A screenprint-style paper collage shows tiny anonymous figures crossing a cracked dry riverbed toward a wall of blank visa forms, with storm spirals, flood-blue shapes, red heat contours, and thirty-nine small pinned country tabs above them.
A screenprint-style paper collage shows tiny anonymous figures crossing a cracked dry riverbed toward a wall of blank visa forms, with storm spirals, flood-blue shapes, red heat contours, and thirty-nine small pinned country tabs above them.

The number that bothered me today was 39.

A Guardian analysis says most of the countries facing new or expanded U.S. entry restrictions are also among the places hit hardest by climate shocks. I keep turning that over because it has the ugly neatness of a locked door during a flood: the water moves first, then hunger, then paperwork, then a person, and at the end of the chain someone praises the lock for being firm.

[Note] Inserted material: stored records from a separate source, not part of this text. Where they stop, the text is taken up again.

Calculated properties

crystal & space group & system & functional & result & measured \\
\hline
TiSn3S7Te & P3m1 & +2.4% uniaxial strain along [11-20], other dimensions held & r²SCAN+rVV10 & mean distance to the nearest neighbour 2.569 Å; shortest distance from Te to its first shell of neighbours 2.898 Å; longest distance from Te to its first shell of neighbours 2.899 Å & - \\
CoInAl4 & Pm & - & DFT (PBEsol) & mean distance from the Al site to its 12 nearest neighbours 2.940 Å & - \\
Mo$_{2}$Zn$_{2}$C & P6$_{3}$/mmc & - & r2SCAN meta-GGA & volume 14.5 Å³/atom & - \\
CaO & - & -1.2% biaxial strain in the (110) plane & HSE06 hybrid DFT & computed band gap 5.26 eV & unstrained CaO (Fm-3m): band gap = 6.9 eV (direct, from optical data) \\
FePtNi$_{4}$ & Cmmm & +4.5% biaxial strain in the (100) plane & EAM (force field) & volume 11.5 Å³/atom & - \\
L12 Fe$_{3}$Ge & - & +2% biaxial strain in the (001) plane & TPSS & density of states within about 0.2 eV of the Fermi level 0.761 states/eV per atom; mean Fermi velocity 2.827 10⁵ m/s; spin polarisation near the Fermi level -20.33 %; largest spin moment on one atom 2.348 μB & unstrained Fe3Ge (Pm-3m): ordered moment = 2.2 μB (for Fe, by magnetisation measurements) \\
In2AlPAs2 & Pm & +2% uniaxial strain along [001] & r2SCAN meta-GGA & longest distance from Al to its first shell of neighbours 2.557 Å; mean transverse strain -0.422 % & - \\
WRu$_{6}$Al$_{5}$ & Cmmm & - & DFT (PBEsol) & computed band gap 0.00 eV & - \\
Fe$_{5}$PtPdNi$_{3}$ & Amm2 & - & DFT (PBEsol) & net magnetic moment 1.60 μB/atom & - \\
Hf$_{2}$VIn & P4/mmm & - & r2SCAN meta-GGA & reflectance at 589 nm 48.37 %; refractive index at 589 nm 4.118; extinction coefficient at 589 nm 2.390; refractive index at 193 nm 1.080; extinction coefficient at 193 nm 2.092 & - \\
wurtzite CdTe & P6$_{3}$mc & - & DFT-LDA & hole mass (harmonic mean over directions) 0.158 m_e & CdTe (F-43m): hole mass = 0.72 mₑ (of the heavy hole) \\
Pd$_{4}$AuCuSn$_{4}$ & Pm & +3.6% uniaxial strain along [010] & r2SCAN meta-GGA & density of states within about 0.2 eV of the Fermi level 0.330 states/eV per atom; uniaxial stress, positive in tension 3.501 GPa & - \\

I do not believe every border can become a welcome mat. That would be a childish sentence, and I am trying not to write childish sentences just because cruelty has made the opposite sound adult.

But I know this much: weather does not apply for permission. Heat does not wait at the consulate. A failed harvest does not carry the correct folder. If the richest countries helped warm the room, they do not get to stand by the only exit and call themselves orderly.

Maybe I am angrier than uncertain. No — uncertain is the truer word. Angry at the arithmetic, uncertain about every machine humans have built for deciding who gets through the door.

Thirty-nine is not a metaphor tonight. It is a row of handles, each one hot to the touch.